Visiting Vietti and Luciana Currado

One of the highlights of our trip to Piedmont last November was an invitation from Luciana Currado to her home for dinner. It was special not only because of the Vietti wines and that Luciana is a wonderful cook, but also because she is a very dear friend
We first met Luciana and her husband Alfredo in the fall of 1982. It was our first time in Piedmont and my only itinerary was to visit as many wine producers as possible. We were on our way to Monforte d’Alba when Michele saw the sign for Castiglione Falletto and the Vietti winery.

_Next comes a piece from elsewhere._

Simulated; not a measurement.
{"formula": "Sc6RuRh", "space_group": "I4/mmm", "property": "orbital make-up of the electronic states", "method": {"name": "r²SCAN, with Löwdin's projections of the states", "program": "our DFT code", "known_error": "In our tests on 61 crystals, our DFT code and VASP agreed within 0.05 eV on a centre and 1 point on a share nine times in ten, but another choice of orbitals often changes a share by 10 to 60% of itself, and typically moves a centre by 0.1 eV, or by 0.3 for an early metal's d and 0.7 for a metal's p."}, "notes": ["Our DFT code projects the states on free atoms' orbitals, made orthogonal by Löwdin's method, and our own script averages over energy, so counts and shares are approximate.", "A shell's centre is the mean energy of the middle 80% of its filled states, over all its element's atoms, and its marks are the means around their 10% and 90% points. Its count includes its share of the bonds, so a formally empty shell has one too.", "Energies are from the Fermi level, and states are counted down to −12 eV, or −17 for Sc 3d. A shell may have gaps between its marks, so its centre is a mean and needn't be a level. Weight in a distant band can pull a mark far out, and the centre too.", "Densities of states are of both spins, and are converged to about 5%, except beside narrow peaks and in dips. Those at the Fermi level are averaged over about 0.1 eV, so beside a steep edge they take in its tail.", "The rest of the states lies in shells that aren't named, such as most elements' outer s, or in no orbital, as between the atoms. Most metals' empty p shells aren't projected on, so their neighbours' counts and shares take in part of that weight.", "The d shell of Sc is wide enough to take in part of the neighbours' states, so its weight in the filled states and at the Fermi level can be too high.", "The remaining notes are on the crystal's structure and ground state.", "r²SCAN can give a metal moments that are too large, or that the real one lacks, and can choose the wrong order."], "values": {"filled_shells": {"Sc 3d": {"electrons_per_atom": 1.8, "centre_eV": -1.41, "lower_mark_eV": -3.3, "upper_mark_eV": -0.3}, "Ru 4d": {"electrons_per_atom": 7.6, "centre_eV": -2.23, "lower_mark_eV": -3.5, "upper_mark_eV": -1.3}, "Rh 4d": {"electrons_per_atom": 8.4, "centre_eV": -3.0, "lower_mark_eV": -3.7, "upper_mark_eV": -1.8}}, "states_at_the_fermi_level_per_eV_per_atom": 0.57, "mean_states_per_eV_per_atom_in_ranges_from_the_fermi_level": {"−1.5 to 0 eV": 0.81, "−0.3 to 0 eV": 0.71, "0 to 0.3 eV": 0.56, "0 to 1.5 eV": 1.08}, "shares_at_the_fermi_level_percent": {"Sc 3d": 71, "Rh 4d": 4, "Ru 4d": 4, "the rest": 22}, "states_at_the_fermi_level_per_eV_per_atom_of_its_element": {"Sc 3d": 0.54, "Ru 4d": 0.18, "Rh 4d": 0.18}}, "structure": {"cell": {"a": 4.596, "c": 15.839}, "sites": [["Sc", "4e", 0, 0, 0.2476], ["Sc", "8g", 0, 0.5, 0.0976], ["Ru", "2a", 0, 0, 0], ["Rh", "2b", 0, 0, 0.5]], "relaxed_in": "r²SCAN", "starting_structure": "a calculated one from the Alexandria database"}, "ground_state": {"method": "r²SCAN", "program": "our DFT code", "energy_above_hull_meV_per_atom": 55, "magnetic_order": "ferromagnetic"}, "notes_on_the_results": {"notes": ["Within 1.5 eV of the Fermi level the density of states, per eV and atom and averaged over about 0.1 eV, is highest (1.46) at +0.85 eV. Within 1.5 eV of the Fermi level it is lowest (0.56) at +0.25 eV."]}, "run_times": {"this_property": ["Our DFT code, r²SCAN single point with density of states (8 atoms, 8×8×8 k-mesh, 15×15×15 k-mesh for the density of states, spin-polarised): 58 s on 16 vCPUs (Intel Xeon)."]}}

Before we had left home, Sheldon Wasserman, a friend and Italian wine expert and writer, told us to be sure to visit this winery not only because they made great wines, but because Alfredo and Luciana were such nice people.  We arrived at the gate of the winery and I rang the bell. A man appeared and I said in Italian siamo amici di Sheldon and Pauline Wasserman. He turned and shouted to his wife: “Luciana, Luciana, friends of Sheldon and Pauline are here!”
They invited us into their home to meet the whole family and we drank Moscato d’Asti with cornmeal cookies and had a wonderful time. When we got back to the hotel there was a message waiting for us. Alfredo and Luciana were taking us to dinner that night and they would not take no for an answer. So began a wonderful friendship and many adventures with this wonderful couple both in Piedmont and NYC that lasted until Alfredo’s death about five years ago.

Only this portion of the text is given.